I've worked extensively with remote teams, and here are some of the things that I have found to be effective in building work relationships.

  • If possible, meet in person. Right now, you're just a name on a screen, or maybe a voice that they occasionally hear on the phone. You're not a person to them.

  • If your team is the sort of team that includes personal information in some emails, respond privately to that person. For example, one of my overseas colleagues is going on holiday next week, and his email to our team reminding us that he'll be out included a picture of where he's going. I responded privately that I was quite jealous of his trip. Another colleague said that she was going to be out sick taking care of her son who has contracted pneumonia, and I emailed her privately with wishes for a speedy recovery. Doing this builds individual relationships, which helps immensely.

  • When I book meetings with the team overseas, I have made it known that I generally start the call about 15 minutes early to make sure that our audio conferencing and screen sharing tools are working. Others have begun showing up early to these meetings, and we have informal chats about what's going on at work, or talk about other things like our plans for the weekend. This has gone a long way towards building relationships.

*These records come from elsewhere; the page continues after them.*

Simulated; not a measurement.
{"formula": "K3Mn2Br8", "space_group": "R-3m", "property": "relaxed structure and formation energy", "method": {"name": "r²SCAN+U+rVV10 (U = 1.7 eV on Mn)", "program": "dft", "known_error": "On oxides and halides with a U in our tests, it missed measured formation enthalpies by 0.03 eV per atom and volumes by 2% on average. Its competing phases and elements may have used any of our builds. Put on one zero, their energies agreed within 0.13 meV per atom in nine of ten, but about one magnetic run in fifty ended in another state."}, "notes": ["A learned potential took the relaxation's first steps, and DFT finished it. No distortion of lower symmetry was looked for, except any that an order of spins or orbitals brings, so the crystal may be unstable against one.", "The hull is built from a list of measured and predicted phases of these elements, in the same method. Most of those were relaxed by a learned potential and then loosely by DFT, which in a few left the potential's cell as it was.", "The energies of the metals with a U, and of O₂, F₂ and Cl₂, each have a shift that is fitted to measured formation enthalpies.", "The states at the Fermi level are averaged over about 0.1 eV.", "A label such as K1 counts that element's sites, in the structure's order.", "The formation energy is relative to bcc K, Mn's fitted energy and solid Br₂.", "Our list of phases has no other structure of this formula, so none was compared.", "r²SCAN+U+rVV10 can choose the wrong magnetic order, or give one to a crystal that really has none."], "caution": "Some of these results are doubtful; see the notes after them.", "values": {"formation_energy_eV_per_atom": -1.414, "energy_above_hull_meV_per_atom": 106, "band_gap_eV": 0.0, "states_at_fermi_level_per_eV_per_atom": 0.57, "unenhanced_sommerfeld_coefficient_mJ_per_K2_per_mol_of_atoms": 1.35, "density_g_per_cm3": 3.32, "volume_Å3_per_atom": 33.37, "magnetic_order": "ferromagnetic", "kind_of_order_is_decided_in_this_method": false, "net_moment_μB_per_formula_unit": 9.0, "dimensions_of_bonding": 3, "is_polar": false, "nearest_neighbours_Å": {"Mn–Br": 2.44, "K–Br": 3.12}, "neighbours": {"K1": "6 Br at 3.51 Å", "K2": "10 Br (1 at 3.12, 3 at 3.38 and 6 at 3.76 Å)", "Mn": "4 Br at 2.44 Å [MnBr₄ tetrahedron, angles 106 to 113°]", "Br1": "1 Mn at 2.44 Å and 1 K at 3.12 Å", "Br2": "1 Mn at 2.44 Å and 4 K (1 at 3.38, 1 at 3.51 and 2 at 3.76 Å)"}, "lowest_mixture_of_other_formulas": [{"formula": "KMnBr3", "space_group": "Pnma", "share_of_atoms": 0.705, "formation_energy_eV_per_atom": -1.572, "structure_is_from": "the Materials Project"}, {"formula": "KBr3", "space_group": "Pnma", "share_of_atoms": 0.154, "formation_energy_eV_per_atom": -1.036, "structure_is_by_analogy": true}, {"formula": "K4MnBr6", "space_group": "R-3c", "share_of_atoms": 0.141, "formation_energy_eV_per_atom": -1.795, "structure_is_from": "the Materials Project"}], "energy_above_that_mixture_meV_per_atom": 106}, "structure": {"cell": {"a": 7.358, "c": 27.759}, "sites": [["K", "3a", 0, 0, 0], ["K", "6c", 0, 0, 0.2021], ["Mn", "6c", 0, 0, 0.4024], ["Br", "6c", 0, 0, 0.3145], ["Br", "18h", 0.157, 0.843, 0.1038]], "relaxed_in": "r²SCAN+U+rVV10 (U = 1.7 eV on Mn)", "before_relaxation": {"source": "a calculated one from the Alexandria database", "space_group": "R-3m", "cell": {"a": 7.559, "c": 28.213}, "sites": [["K", "3a", 0, 0, 0], ["K", "6c", 0, 0, 0.2042], ["Mn", "6c", 0, 0, 0.4046], ["Br", "6c", 0, 0, 0.3186], ["Br", "18h", 0.1602, 0.8398, 0.1024]]}}, "notes_on_the_results": {"notes": ["The magnetic order is undecided, since the lowest states are too close to rank with confidence.", "The Mn ions lie on a symmetry axis and, by a rough count from the net moment, may have their d level partly filled. Uniform strains that split it led to no clearly lower state, but no run started from a Jahn–Teller distortion that alternates from ion to ion. So r²SCAN+U+rVV10 could have missed a gap that needs such a distortion, or an order of the orbitals or charges.", "Occupations of the d shells' natural orbitals, out of 1 for each spin, with U = 1.7 eV on Mn: Mn, majority 1.00 × 2, 0.99, 0.95 × 2 and minority 0.10 × 2, 0.09, 0.05 × 2.", "The electrons with a U may settle in several states, and this is the lowest that a search found in this cell.", "The crystal comes out as a metal with its U, which suits insulators: a U favours moments, and an order of charges or orbitals that would open a gap can be missed."]}, "run_times": {"relaxation_and_ground_state": ["The learned potential PET-OMat, first guess at the structure, which DFT may not use (13 atoms): 8 s on 4 vCPUs (AMD EPYC).", "r²SCAN+U+rVV10 single point, 8 runs (13 atoms, spin-polarised): from 13 s (16 k-points, light settings) to 42 s (25 k-points) on 4 vCPUs (Intel Xeon), summing to 3.5 min.", "r²SCAN+U+rVV10 single point, 11 runs (spin-polarised): from 6 s (13 atoms, 36 k-points, light settings) to 69 s (52 atoms, 16 k-points, light settings) on 16 vCPUs, summing to 4.2 min.", "r²SCAN+U+rVV10 search for the lowest filling of the orbitals, 2 runs (13 atoms, 2×2×2 k-mesh, spin-polarised, light settings): 32 to 87 s each on 4 vCPUs (Intel Xeon).", "r²SCAN+U+rVV10 relaxation (13 atoms, 108 k-points, spin-polarised, 6 steps): 29 s on 16 vCPUs (Intel Xeon).", "r²SCAN+U+rVV10 single point with band energies, 2 runs (13 atoms, 245 k-points, spin-polarised): 32 s (bands at 38 k-points) and 47 s (bands at 90 k-points) on 16 vCPUs (Intel Xeon).", "Together these used 2.0 vCPU-hours."]}}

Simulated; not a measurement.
{"formula": "Sc4MnGa3", "space_group": "R-3m", "property": "optical response and colour of a metal", "method": {"name": "r²SCAN", "program": "dft", "known_error": "In our tests on 21 metals, its reflectance near 633 nm missed the measured one by 4 percentage points in the median, but by 19 to 28 in copper, TiN and AuAl₂, and in an earlier test by 38 in VN."}, "notes": ["The spectrum is that of independent particles, without local fields or spin–orbit coupling. The free electrons' damping isn't calculated, but taken as 0.1 eV. The transitions between bands are smeared by 0.1 eV, and their lifetimes, which would smooth peaks and dips, are left out.", "A reflectance is a flat surface's at normal incidence, and the colour is that of its mirror reflection in daylight. They and ε are means over polarisations. The film is free-standing and has that mean ε, and the sunlight is AM1.5G. The sphere is far smaller than the wavelength, and a value for a range is a mean over photon energy.", "These are the figures of the magnetic order that is given, and can change much with that order. The plasma energy and colour can be far off if the moments are false.", "The lowest plasmon is taken as the first energy at which ε₁ rises through zero with an ε₂ under 2, or under 5 if that zero is sharp. The strongest peak of energy loss can lie far higher. Over 8 eV ε₁ often grazes zero, so the plasmon can be many eV wide, and another zero could have counted. Its energy hasn't been tested against measurement.", "The remaining notes are on the crystal's structure and ground state.", "r²SCAN can give a metal moments that are too large, or that the real one lacks, and can choose the wrong order."], "structure": {"cell": {"a": 4.728, "c": 23.409}, "sites": [["Sc", "6c", 0, 0, 0.1273], ["Sc", "6c", 0, 0, 0.3775], ["Mn", "3a", 0, 0, 0], ["Ga", "3b", 0, 0, 0.5], ["Ga", "6c", 0, 0, 0.2565]], "relaxed_in": "r²SCAN", "starting_structure": "a calculated one from the Alexandria database"}, "values": {"unscreened_plasma_energy_of_free_electrons_eV": 3.71, "least_unscreened_plasma_energy_over_polarisations_eV": 3.61, "polarisation_of_plasmon_and_onset": "none, as they are those of the mean ε", "lowest_plasmon_eV": 14.03, "interband_onset_eV": null, "reflectance_percent": {"450 nm": 51, "550 nm": 51, "633 nm": 49, "650 nm": 49}, "permittivity_at_633_nm": {"ε1": 6.0, "ε2": 20}, "interband_ε2": {"0.5 eV": 30, "0.75 eV": 24, "1 eV": 17, "1.25 eV": 16, "1.5 eV": 19, "2 eV": 20, "3 eV": 14, "5 eV": 8.5}, "colour_CIELAB": {"L*": 76, "a*": 0, "b*": 0, "C*": 0}, "sunlight_absorbed_by_an_opaque_piece_percent": 48, "daylight_through_a_10_nm_film_percent": 23, "width_of_hyperbolic_range_eV": 0.0, "absorption_of_a_small_sphere_in_water_um2_per_um3": {"400 to 700 nm": 14, "700 to 1350 nm": 6.6}, "mean_interband_ε2_from_800_to_2500_nm": 20}, "ground_state": {"method": "r²SCAN", "program": "dft", "energy_above_hull_meV_per_atom": 78, "magnetic_order": "ferromagnetic"}, "notes_on_the_results": {"notes": ["The free electrons' plasma energy is 3.71 eV (3.8 across c and 3.6 along c). The mean ε₁ first rises through zero at 1.09 eV, but with an ε₂ of 17 that is too damped to count as a plasmon. The lowest zero that is sharp, or has little loss, is the plasmon at 14.03 eV.", "Up to 8 eV, the mean ε₂ of the transitions between bands has a local peak of 20 at 2.1 eV. It is already over 1 at 0.3 eV, the lowest energy that is looked at, so no onset is given. A clear window, in which it stays under 1 just above the plasmon, is looked for only where the plasmon lies under 5 eV.", "The absorption of a small sphere of it in water has no strong, clear peak between 0.5 and 5 eV, but rises to 61 μm² per μm³ by 5 eV. The sphere's plasmon needs ε₁ near −3.5 and a small ε₂.", "From 1.07 eV to 1.15 eV, ε₁ is negative for one polarisation and positive for another, and that is the widest of several such stretches. But to count as hyperbolic it has to be larger in size than ε₂ in both, and no such range is 0.05 eV wide. Within that stretch it comes nearest at 1.09 eV, where ε is 1.1 + 15i across c and −1.7 + 20i along c."]}, "run_times": {"this_property": ["r²SCAN single point with independent-particle optics (8 atoms, 784 k-points, 122 bands, k·p interpolation between the k-points, spin-polarised): 67 s on 16 vCPUs (AMD EPYC)."]}}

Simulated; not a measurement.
{"formula": "Ba2CoUO6", "space_group": "Fm-3m", "property": "infrared spectrum", "method": {"name": "r²SCAN+U (U = 2.3 eV on Co and 1 eV on uranium), from the harmonic vibrations at Γ and the Born charges, with those charges from Berry phases, and with the electronic permittivity in HSE06", "program": "dft", "known_error": "In our tests of r²SCAN on 200 measured infrared and Raman lines of 41 crystals, half of the frequencies were within 1.6% and nine in ten within 7%, soft ones worst, but no intensity was compared with a measurement; none of those tests was on a magnet."}, "notes": ["In our tests HSE06's electronic permittivity was 5% below the measured one in MnO, and 7 to 25% below PBEsol+U's in four oxides.", "By symmetry, the optical modes are A1g + Eg + 2T2g, seen in Raman spectra alone; 4T1u, seen in infrared spectra alone; and T1g + T2u, seen in neither.", "Only a few kinds of bond are examined in naming a mode's motion, so it may also stretch others.", "The magnetic order has less symmetry than the atoms, and the modes are averaged over its domains, so any splitting that it causes is left out.", "The lines are at their harmonic, transverse frequencies, and a negative one is imaginary. Stability away from Γ wasn't calculated. Intensities are areas, averaged over directions and for a mole of the formula as it's written. A relative one has the largest as 100, and is null where symmetry forbids the line. Only the main shares of the kinetic energy are given.", "The values leave out spin–orbit coupling.", "The remaining notes are on the crystal's structure and ground state.", "In our tests on oxides, the gap in r²SCAN with a U missed measured ones by 0.5 eV on average, and was about as often too wide as too narrow.", "With spin–orbit coupling a gap in r²SCAN+U is usually too narrow, so it needn't be nearer the real one than the gap without.", "r²SCAN+U can choose the wrong magnetic order, or give one to a crystal that really has none."], "caution": "Some of these results are doubtful; see the notes after them.", "values": {"infrared_active_lines": 4, "strongest_line_cm-1": 550, "its_intensity_km_per_mol": 4533, "total_intensity_km_per_mol": 8028, "highest_polar_longitudinal_frequency_cm-1": 675, "lines": [{"frequency_cm-1": -16, "symmetry": "T1g", "relative_intensity": null, "raman_active": false, "kinetic_energy": "O 100%"}, {"frequency_cm-1": 100, "symmetry": "T2g", "relative_intensity": null, "raman_active": true, "kinetic_energy": "Ba 99%"}, {"frequency_cm-1": 105, "symmetry": "T1u", "relative_intensity": 16, "raman_active": false, "kinetic_energy": "Ba 58%, U 23%"}, {"frequency_cm-1": 215, "symmetry": "T1u", "relative_intensity": 10, "raman_active": false, "kinetic_energy": "Co 84%", "motion": "stretches Co–O"}, {"frequency_cm-1": 233, "symmetry": "T2u", "relative_intensity": null, "raman_active": false, "kinetic_energy": "O 100%"}, {"frequency_cm-1": 274, "symmetry": "T1u", "relative_intensity": 51, "raman_active": false, "kinetic_energy": "O 78%, U 20%"}, {"frequency_cm-1": 337, "symmetry": "T2g", "relative_intensity": null, "raman_active": true, "kinetic_energy": "O 99%"}, {"frequency_cm-1": 365, "symmetry": "Eg", "relative_intensity": null, "raman_active": true, "kinetic_energy": "O 100%", "motion": "stretches U–O and Co–O"}, {"frequency_cm-1": 550, "symmetry": "T1u", "relative_intensity": 100, "raman_active": false, "kinetic_energy": "O 92%", "motion": "stretches U–O and Co–O"}, {"frequency_cm-1": 734, "symmetry": "A1g", "relative_intensity": null, "raman_active": true, "kinetic_energy": "O 100%", "motion": "stretches U–O and Co–O"}]}, "structure": {"cell": {"a": 8.395}, "sites": [["Ba", "8c", 0.25, 0.25, 0.25], ["Co", "4a", 0, 0, 0], ["U", "4b", 0.5, 0.5, 0.5], ["O", "24e", 0.252, 0, 0]], "relaxed_in": "r²SCAN+U (U = 2.3 eV on Co and 1 eV on uranium)", "starting_structure": "a calculated one from the Materials Project"}, "ground_state": {"method": "r²SCAN+U", "program": "dft", "energy_above_hull_meV_per_atom": 0, "magnetic_order": "antiferromagnetic"}, "notes_on_the_results": {"notes": ["The Born charges, as means over directions and each element's atoms, are 2.76 for Ba, 2.79 for Co, 5.50 for U and −2.30 for O. A line's dipole needn't follow from the mean Born charges, since their principal values run from −3.74 to −1.59 for O. A flat surface's strongest phonon polariton, at which the permittivity is −1, lies at 650 cm⁻¹.", "The lowest vibration at Γ, at 16i cm⁻¹, is too near zero to tell whether the crystal would distort."]}, "run_times": {"this_property": ["r²SCAN+U finite-difference Γ-point phonons with their ground state (20 atoms, 60 k-points, spin-polarised): 25 min on 16 vCPUs (AMD EPYC).", "r²SCAN+U single point with Berry-phase polarisation, 19 runs (20 atoms, 100 k-points, spin-polarised): 76 s to 5.0 min each on 16 vCPUs, summing to 46 min.", "HSE06 single point (20 atoms, 18 k-points, spin-polarised): 3.0 min on 16 vCPUs (AMD EPYC).", "HSE06 DFPT permittivity and Born charges with their ground state (20 atoms, 18 k-points, spin-polarised): 13 min on 32 vCPUs (Intel Xeon).", "Together these used 27 vCPU-hours."]}}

  • I include gentle reminders that I'm trying hard to accommodate the difference in time zone. For example, I recently conducted a meeting at 6am in my time zone, because I was the only person from my time zone who was there. When we were scheduling the meeting, I told them that I was willing to do that since I was the only person impacted, and it meant that the meeting could be at a more reasonable time for everyone else. The overseas team thanked me for my consideration of their time, which also reinforces that they should try to be respectful of mine as well.

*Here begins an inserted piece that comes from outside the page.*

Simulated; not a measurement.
{"formula": "LaSe2", "space_group": "P2_1/c", "property": "point defect", "of": {"defect": "Cl on Se's site", "site": ["Se", "4e", 0.1344, 0.7418, 0.1253]}, "method": {"name": "r²SCAN+rVV10 supercell at one k-point, searched from several starting structures in PBEsol, corrected for its size, and set against HSE06's band edges", "program": "VASP 6.6.1, with our DFT code for the band edges and the permittivity, and pydefect 0.10.1 for the correction", "known_error": "Twenty donors' levels were 0.15 eV from measured ones on average, but the seven deeper than 0.1 eV were 0.4 off and the worst 1.4; formation energies were 0.5 eV off for Schottky and Frenkel pairs, nearly all in halides, and a like calculation of neutral oxygen vacancies was 0.8 eV off."}, "notes": ["Cl₂ is taken as no richer than at 1000 K and 1 bar, and all else is at 0 K.", "Only the nearest neighbours are listed, so longer bonds may be left out."], "caution": "Some of these results are doubtful; see the notes after them.", "values": {"host_band_gap_eV": 0.68, "stable_charges": [1, 0], "further_charges_may_be_stable": true, "transition_levels": [{"charges": "+1/0", "above_valence_band_eV": 0.67, "below_conduction_band_eV": 0.01, "kind": "shallow donor"}], "formation_energy_with_fermi_level_at_valence_band_top_eV": {"+1": 0.4, "0": 1.06}, "formation_energy_with_fermi_level_in_mid_gap_eV": 0.74, "growth_for_these_energies": {"favours_the_defect": "most", "chemical_potentials_from_elements_at_0_K_eV": {"Cl": -1.95, "Se": -0.24}, "in_equilibrium_with": ["solid LaSeCl from the Materials Project"]}}, "structure": {"cell": {"a": 8.585, "b": 4.262, "c": 8.516, "beta": 90.16}, "sites": [["La", "4e", 0.2236, 0.2211, 0.3727], ["Se", "4e", 0.1344, 0.7418, 0.1253], ["Se", "4e", 0.4978, 0.6762, 0.384]], "relaxed_in": "r²SCAN+rVV10", "starting_structure": "a calculated one from the Materials Project"}, "ground_state": {"method": "r²SCAN+rVV10", "program": "our DFT code", "energy_above_hull_meV_per_atom": 0, "magnetic_order": "none"}, "notes_on_the_results": {"notes": ["Charges from +1 to −1 were calculated, in a supercell of 48 atoms whose images lie 12.0 Å apart. There, at one mean-value k-point, away from Γ, VASP relaxed nine defect structures with PBEsol, and then, with r²SCAN+rVV10, the best at each charge that the defect held. A relaxation stops, often at its first step in the second functional, once it is predicted to gain under 4 meV more in the first or 8 meV in the second, and that gain is counted. One that runs out of steps may have up to 50 meV left. The size correction (after Kumagai and Oba) uses a static permittivity of 17 to 41 by axis. Of two sites it is on the one that is lowest at a charge of +1, by 0.02 eV in PBEsol. Its other charges were started only there, and on another site its levels may differ.", "Aligned by the mean electrostatic potential, HSE06's valence-band top lies 0.18 eV below r²SCAN+rVV10's, and its conduction-band bottom 0.05 eV above r²SCAN+rVV10's, whose gap is 0.44 eV with the supercell's settings. Unless it is said below, a deep level stays put while those edges move, so its depth changes by that edge's shift.", "The level (+1/0) is shallow: no deeper state of its electron was found by a search that began in PBEsol, and a hydrogen-like model with a calculated band mass of 0.41 free-electron masses binds it by under 0.01 eV.", "At a charge of +1, it has 5 La at 3.07 to 3.35 Å and 5 Se at 3.65 to 3.75 Å, where Se had 5 La at 3.02 to 3.23 Å and 5 Se at 3.66 to 3.80 Å.", "Much of the conduction-band bottom lies on La, whose 4f levels r²SCAN+rVV10 misplaces, so the defect's levels are less sure than usual. At a charge of −1 the extra electrons spread widely from each of the search's usual starting structures that settled in PBEsol, whose conduction band lies too low. So four distorted starting structures were relaxed again at a k-point where that band lies 0.13 eV higher. None gave a settled structure with those electrons localised in the gap. A DX centre isn't ruled out.", "The remaining notes are on the crystal's structure and ground state.", "In r²SCAN+rVV10, a gap as narrow as this crystal's is often half the real one, or less."]}, "run_times": {"this_property": ["Our DFT code, r²SCAN single point, 2 runs (12 atoms): 10 s (36 k-points) and 18 s (108 k-points) on 4 vCPUs (AMD EPYC).", "Our DFT code, r²SCAN single point with band energies (12 atoms, 72 k-points, bands at 147 k-points): 20 s on 16 vCPUs (AMD EPYC).", "Our DFT code, r²SCAN single point with band energies, 3 runs (12 atoms, 72 k-points): from 13 s (bands at 4 k-points) to 19 s (bands at 31 k-points) on 4 vCPUs (AMD EPYC), summing to 49 s.", "Our DFT code, HSE06 single point with band energies (12 atoms, 72 k-points, bands at 2 k-points): 6.6 min on 16 vCPUs (AMD EPYC).", "Our DFT code, r²SCAN DFPT Γ-point phonons, permittivity and Born charges with their ground state (12 atoms, 72 k-points, 270-point k-mesh for the density and further k-points of its own for the field's response): 4.4 min on 16 vCPUs (AMD EPYC).", "pydefect, finite-size charge corrections, 8 runs: 2 s each on 4 vCPUs (AMD EPYC), summing to 16 s.", "Its runs, timed or not, include those on the perfect crystal, and any on an element, but not those behind its hull of competing phases."]}}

  • If there are language barriers, simple screensharing in a meeting can go a long way towards addressing that. For example, I work with one developer who struggles with English occasionally. When I have meetings that include him, I make sure that we use screensharing and that I prepare something beforehand so that he can have some time to read it and understand it. During the meeting, I take notes which are visible on the screenshare. This helps to ensure that everyone comes away from the meeting with the same understanding. We've had some instances where someone thought that they had expressed an idea in a way, but the notes didn't reflect that understanding. The notes that we were all watching being typed as we talked meant that we were able to identify that difference in understanding immediately and address it.

  • I try to have one regular meeting with someone on the remote team, generally the person who is most impacted by my work. This can be very short, but it's a meeting that we agree to have, and it helps us ensure that we have a shared understanding of our goals and progress. It also gives us a chance to chat a bit about other things, work-related or no. I sometimes use this meeting as an opportunity to ask clarifying questions of something that I've heard or inferred about recent events that the overseas team would know more about than I do, and they get to ask the same types of questions of me.

  • If your company has the facilities to do so, video conferencing can help immensely. If you don't have video conferencing abilities, but you are allowed to use third-party video chats, then use that instead. This also helps the remote team remember you.

  • If your manager is also remote from you, then ask their advice for how to build relationships, and check in with them regularly to see how they think that this is going. (This could be the regular meeting that I mentioned above.) This helps remind your remote manager that this is something that needs to be considered.

This is an ongoing process, and something that you will have to work at for as long as you're in the position.